The German Technical Cooperation (GTZ) has committed to support the improvement of capacity on standards requirements in the area of electrical installation. The move will bridge the skills gap in the industry.
The GTZ said on Wednesday it will provide both financial and technical support to train existing and future workforce and companies on the requirements of Rwandan, East African and international standards, in the field of electrical installation.
“This is aimed to have a direct and immediate effect. It will also increase safety,” said Thomas Bedenbecker, GTZ’s Coordinator of the Sustainable Economic Development sector.
He made the revelation when signing a Memorandum of Understanding with Electrogaz, Rwanda Bureau of Standards (RBS) and the Private Sector Federation (PSF).

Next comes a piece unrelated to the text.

a-HfO₂ (6.7 OH/nm²), reaction O-H* + MoO2Cl2 → O-MoO2Cl* + HCl at a full inhibitor layer of trimethoxy(propyl)silane (bound by Si(nPr)(OMe)3 + H* → SiC5H13O2* + CH4O; 2.5 per nm²), less one molecule per cell,, 1.19 nm² cell, gas at 10 Pa / transition-state theory on rev-vdW-DF2//r²SCAN+rVV10 (remark: not checked against measurements; an unconfirmed saddle; one patch of a glass that a learned potential made; the separated products may be too high; with estimated vibrations) / log10 of net reaction events per site per second at 250 °C, disregarding competing reactions 4.2 / log10 of net reaction events per site per second at 400 °C, disregarding competing reactions 3.9 / log10 of net reaction events per site per second at 550 °C, disregarding competing reactions 3.4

According to the MoU, the various training measures mainly conducted at Electrogaz training centre are expected to enable participants to better understand the requirements of the standards for the product/service they are involved with.
The press statement by GTZ said RBS will get feedback and guidance from the private sector on the applicability of standards and the consequences their off.
“The role of PSF, being the representative of the private sector, is to disseminate information on applicable standards and relevant training opportunities to its members and possibly contribute to their organisation as a service to its member companies,” it added.
The MoU between the four institutions comes at a time when the latest ‘National Skills Audit Report’ portrays an overall skills gap of 40 percent.
The report by the Public Capacity Building Agency says that the skills deficit in the education sector stands at 84 percent. The sector is said to be the worst hit.
“The support comes at the right time. We don’t have enough skilled people especially in the area of vocation training,” said Dr. Anastase Kimonyo, Director General of RBS.
The partners said the project, which will initially be centered in Kigali, will later be rolled out across the country, bringing on board the informal sector.